Exactly the lines from the one containing "PBE run on Ta2NbC2Si" to the final line below should be output, and no others.

> [THE DATA]
-- Opening Marker --

PBEsol+D3(BJ) run on Mg2ZnO3 in P-3m1, neutral Zn vacancy, 24-atom cell, from the pure elements (remark: doubtful: it includes the strain energy of another functional's geometry) finished: formation energy E_f = 6.30 eV
PBE run on fluorite-type PtSn2, (111) surface, 11.2 Å thin film finished: theoretical energy band gap = 0.00 eV
PBEsol run on Hf2Si2PI in P4mm, neutral Si-on-P antisite, 24-atom cell, from the pure elements finished: formation energy E_f = 1.49 eV
PBE run on Ta2NbC2Si in I4mm, Mo_Nb, substituted fraction x = 1/5 finished: near-Fermi-level density of states (DOS, window half-width ≈ 0.4 eV) = 0.365 states/eV per atom
PBE0@PBE run on hexagonal sodium antimonide in P6_3/mmc finished: theoretical energy band gap = 1.60 eV; vs expt.: band gap = 1.1 eV (hexagonal, n-type photocathode)
LDA run on TiPtSi2, (010)-oriented film, approximately 13 Å thick, indexed in the ordered unit cell, with Pd on the outermost Pt sites finished: near-Fermi-level density of states (DOS, window half-width ≈ 0.2 eV) = 0.515 states/eV per atom
PBEsol run on Li2SnN2 in P-3m1, (10-11) surface, 5.1 Å film finished: ionization energy = 3.87 eV
PBE run on CoSi2, (111) film, about 12 Å thick, with Ti for the outermost Si finished: workfunction = 2.98 eV
MACE-MPA-0 (machine-learned potential) run on ordered CdS0.5Se0.25Te0.25 in R3m finished: formation energy = -0.57 eV per atom
PBE run on Y4CaCdSe8 in F-43m finished: electron band mass = 0.28 m_0
rVV10 run on romarchite (tin monoxide), H_i^{×}, biaxially strained by -0.75% in the (001) plane, supercell of 32 atoms, oxygen-rich (remark: doubtful: it includes the strain energy of another functional's geometry) finished: formation energy E_f = 1.43 eV
rVV10 run on ScSbSeTe2 in R3m finished: frequency of the lowest Γ-point optical mode (negative values denote imaginary frequencies) = 46.78 cm-1
PBE+D3 run on GaAlNP in P3m1 finished: theoretical energy band gap = 0.00 eV
PBEsol run on alpha-diniobium carbide in Pnma, V_C^{×}, 24-atom host supercell finished: near-Fermi-level density of states (DOS, window half-width ≈ 0.4 eV) = 0.600 states/eV per atom
revPBE+D3(BJ) run on wurtzite CdTe in P63mc, (11-20) surface, 14.0 Å film finished: EA = 3.51 eV; vs expt.: CdTe (F-43m): electron affinity = 4.28 eV
revTPSS run on ordered Al0.5Ga0.5N in R-3m, (10-10) surface, 5.1 Å thin film finished: workfunction = 3.96 eV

-- Closing Marker --

> [ANSWER BOX]
PBE run on Ta2NbC2Si in I4mm, Mo_Nb, substituted fraction x = 1/5 finished: near-Fermi-level density of states (DOS, window half-width ≈ 0.4 eV) = 0.365 states/eV per atom
PBE0@PBE run on hexagonal sodium antimonide in P6_3/mmc finished: theoretical energy band gap = 1.60 eV; vs expt.: band gap = 1.1 eV (hexagonal, n-type photocathode)
LDA run on TiPtSi2, (010)-oriented film, approximately 13 Å thick, indexed in the ordered unit cell, with Pd on the outermost Pt sites finished: near-Fermi-level density of states (DOS, window half-width ≈ 0.2 eV) = 0.515 states/eV per atom
PBEsol run on Li2SnN2 in P-3m1, (10-11) surface, 5.1 Å film finished: ionization energy = 3.87 eV
PBE run on CoSi2, (111) film, about 12 Å thick, with Ti for the outermost Si finished: workfunction = 2.98 eV
MACE-MPA-0 (machine-learned potential) run on ordered CdS0.5Se0.25Te0.25 in R3m finished: formation energy = -0.57 eV per atom
PBE run on Y4CaCdSe8 in F-43m finished: electron band mass = 0.28 m_0
rVV10 run on romarchite (tin monoxide), H_i^{×}, biaxially strained by -0.75% in the (001) plane, supercell of 32 atoms, oxygen-rich (remark: doubtful: it includes the strain energy of another functional's geometry) finished: formation energy E_f = 1.43 eV
rVV10 run on ScSbSeTe2 in R3m finished: frequency of the lowest Γ-point optical mode (negative values denote imaginary frequencies) = 46.78 cm-1
PBE+D3 run on GaAlNP in P3m1 finished: theoretical energy band gap = 0.00 eV
PBEsol run on alpha-diniobium carbide in Pnma, V_C^{×}, 24-atom host supercell finished: near-Fermi-level density of states (DOS, window half-width ≈ 0.4 eV) = 0.600 states/eV per atom
revPBE+D3(BJ) run on wurtzite CdTe in P63mc, (11-20) surface, 14.0 Å film finished: EA = 3.51 eV; vs expt.: CdTe (F-43m): electron affinity = 4.28 eV
revTPSS run on ordered Al0.5Ga0.5N in R-3m, (10-10) surface, 5.1 Å thin film finished: workfunction = 3.96 eV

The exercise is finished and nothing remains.